### Task objective
If a line of the records contains the word "moment", list it.

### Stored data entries
DFT results

an isolated neutral Cr–Rb atom pair (lowest electronic state found, relative to the separated-atom limit) was studied in scalar-relativistic LDA (remark: not checked against measurements), where its interaction energy (0.6 Å apart) equals 845.2 eV, its interaction energy (0.7 Å apart) equals 506.0 eV, its interaction energy (0.8 Å apart) equals 307.4 eV, its interaction energy (0.9 Å apart) equals 188.2 eV, its interaction energy (1 Å apart) equals 119.5 eV and its interaction energy (1.1 Å apart) equals 77.07 eV.
Within scalar-relativistic PBE0, an isolated neutral Be–Au atom pair (lowest electronic state found, relative to the separated-atom limit) (remark: not checked against measurements) is found to have an interaction energy (0.15 Å apart) of 9144.1 eV, an interaction energy (0.2 Å apart) of 5056.9 eV, an interaction energy (0.25 Å apart) of 3108.7 eV, an interaction energy (0.3 Å apart) of 2047.8 eV, an interaction energy (0.35 Å apart) of 1398.6 eV and an interaction energy (0.4 Å apart) of 978.7 eV.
DFT results

LaAu4ZnAl2 [No. 166]; DFT-HSE06; density of states within about 0.4 eV of the Fermi level 0.337 states/eV per atom
Ba2ZnAl7 [No. 115], neutral V_Al (site 1 of 5), vs. pure elements, 40 atoms/cell; MACE-MPA-0 (machine-learned potential); formation energy 1.3 eV
TaAu [No. 123], (101)-oriented surface, 11.8 Å slab; DFT-PBEsol; density of states within about 0.2 eV of the Fermi level 0.739 states/eV per atom
FeCo3Ga2 [P4/mmm], (110) surface, 6.0 Å film; DFT-HSE06; theoretical band gap 0.0 eV
Ca3BPO3 [P63/mmc], neutral B vacancy, 48-atom cell; DFT-PBEsol; net spin moment of the cell 3 μB; largest spin moment on one atom 0.578 μB
IrCo4Pt [No. 164], (11-20)-oriented surface, 7.8 Å slab; GAM; density of states within about 0.2 eV of the Fermi level 1.093 states/eV per atom; spin polarisation near the Fermi level -66.14 %; largest spin moment on one atom 2.016 μB
Cs2PuCl6 [No. 164], Se_Cl, 1/18 substitution; PBEsol+U (remark: doubtful); net spin moment of the cell 11 μB; largest spin moment on one atom 4.107 μB
Mg4Pt2GaSi [No. 187]; DFT-HSE06; density of states within about 0.2 eV of the Fermi level 0.130 states/eV per atom
CoPd2Ni9 [No. 123], neutral Pd_Ni (site 2 of 4), vs. pure elements, 48 atoms/cell; DFT-PBEsol; formation energy 0.2 eV
ZrRuNiIn [F-43m], (110) surface, 6.7 Å film; DFT-r2SCAN; density of states within about 0.2 eV of the Fermi level 0.755 states/eV per atom
La2Rh2Au [No. 65]; WC; density of states within about 0.2 eV of the Fermi level 0.642 states/eV per atom
AgInSe2 [No. 33], (010)-oriented surface, 12.8 Å slab; optB86b-vdW; electron affinity 4.9 eV
UOs2 [No. 194], (10-10)-oriented surface, 14.0 Å slab; DFT-HSE06 (remark: doubtful: it includes the strain energy of another functional's geometry); surface energy 2.7 J/m²
BaLaNiRuO6 [No. 82]; DFT-HSE06; theoretical widest gap near the Fermi level 2.219 eV; theoretical gap between filled and empty levels 2.219 eV; largest spin moment on one atom 1.847 μB
Cs2ZrCl6 [No. 225], (110)-oriented surface, 14.6 Å slab; DFT-PBEsol; theoretical band gap 3.6 eV; vs lab value: Cs2ZrCl6 (Fm-3m): optical gap = 4.77 eV (nanostructure, UV-visible absorption onset)
Hf3TiS4Se4 [Cm], sheet, 2 layers; rev-vdW-DF2; ionization energy 5.8 eV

First-principles data

LDA predicts that Al4ZrGeO10 (Amm2) has a m_e* of 0.57 m₀.

PBEsol predicts that Ga2TeSe2 (P1) (+1.2% biaxial strain in the (001) plane) has a m_e* of 0.13 m₀.

PBEsol gives Ag3TlZrS4 (P-43m) (+1% biaxial strain in the (001) plane, other dimensions held) (remark: doubtful) a m_e* of 0.61 m₀.

rVV10 gives Si2H7NS (Cc) (+0.75% biaxial strain in the (001) plane) a m_e* of 0.58 m₀.

LDA predicts that C6H6N2OSe2 (P21) (remark: doubtful) has a m_e* of 4.72 m₀.

PBEsol predicts that AgGaS2 (R-3m) (+1.5% shear strain between [11-20] and [1-100]) (remark: doubtful) has a m_e* of 0.30 m₀.

PBEsol gives ordered Ga0.6Al0.4As (I-4m2) (+3% uniaxial strain along [100]) a m_e* of 0.06 m₀.

WC gives SrAuO2 (C2/m) a m_e* of 0.45 m₀.

mTASK predicts that ScIn2Ga2N5 (Imm2) has a m_e* of 0.18 m₀.

r2SCAN gives Y3Al3In2N8 (P2/m) a m_e* of 0.78 m₀.

HSE06+D3(BJ) predicts that C2CdN2Se2 (P21/c) has a m_e* of 0.87 m₀.

PBEsol gives AlTaO4 (P1) (on the lattice of GaTaO4) (remark: doubtful) a m_e* of 1.60 m₀.

r2SCAN gives GaAl3BP5 (R3m) (+1% biaxial strain in the (10-10) plane) a m_e* of 0.21 m₀.

r2SCAN predicts that Li2SnGeO4 (Cm) (remark: doubtful) has a m_e* of 0.65 m₀.

PBEsol predicts that Sc2InSbO6 (R3) (remark: doubtful) has a m_e* of 2.04 m₀.

PBEsol predicts that Cd3Hg2Zn3S8 (P3m1) (-1.5% uniaxial strain along [0001], other dimensions held) has a m_e* of 0.09 m₀.

HSE06 gives Pb4SnSe3Te2 (R-3m) (remark: doubtful) a m_e* of 0.14 m₀.

r2SCAN+D3(BJ) gives COTe (R3m) (at 0.5 GPa) a m_e* of 0.98 m₀.

MS1 predicts that wurtzite BeO (-1.2% uniaxial strain along [1-100]) has a m_e* of 0.59 m₀.

LDA gives Sr2CdH6 (P-3m1) a m_e* of 0.33 m₀.

PBEsol predicts that C13H11Br2N2Sb (Cm) (+0.8% biaxial strain in the (001) plane) (remark: doubtful) has a m_e* of 3.48 m₀.

HSE06 predicts that KCdInCl6 (P312) (on the lattice of RbCdInCl6) has a m_e* of 0.58 m₀.

rVV10 gives CH4N2O (P21212) (at 0.5 GPa) (remark: doubtful) a m_e* of 1.08 m₀.

LAK gives AuInS2 (P42/m) (+0.5% biaxial strain in the (001) plane) a m_e* of 1.26 m₀.

PBEsol gives Sr2BiTaO6 (Fm-3m) (on the lattice of Ba2BiTaO6) a m_e* of 0.55 m₀.

r2SCAN predicts that K2AgF3 (P-3m1) has a m_e* of 0.70 m₀.

mBJ gives RaAgSF (P4/nmm) (-1.5% uniaxial strain along [001]) a m_e* of 0.42 m₀.

r2SCAN gives Ba2GeSe4 (P21/m) a m_e* of 0.43 m₀.

LMBJ gives Cu2ZnSiSSe3 (Cm) a m_e* of 0.22 m₀.

r2SCAN+rVV10 gives Ge6H22N2O6P2 (P21/c) a m_e* of 0.96 m₀.

r2SCAN+rVV10 predicts that BaSr2CaZr2Ti2O12 (R3m) has a m_e* of 0.98 m₀.

GLLB-SC predicts that a free-standing 2D crystal of InSe (+1.6% uniaxial strain along a shortest lattice vector, other dimensions held) has a m_e* of 0.20 m₀.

### Written answer
Ca3BPO3 [P63/mmc], neutral B vacancy, 48-atom cell; DFT-PBEsol; net spin moment of the cell 3 μB; largest spin moment on one atom 0.578 μB
IrCo4Pt [No. 164], (11-20)-oriented surface, 7.8 Å slab; GAM; density of states within about 0.2 eV of the Fermi level 1.093 states/eV per atom; spin polarisation near the Fermi level -66.14 %; largest spin moment on one atom 2.016 μB
Cs2PuCl6 [No. 164], Se_Cl, 1/18 substitution; PBEsol+U (remark: doubtful); net spin moment of the cell 11 μB; largest spin moment on one atom 4.107 μB
BaLaNiRuO6 [No. 82]; DFT-HSE06; theoretical widest gap near the Fermi level 2.219 eV; theoretical gap between filled and empty levels 2.219 eV; largest spin moment on one atom 1.847 μB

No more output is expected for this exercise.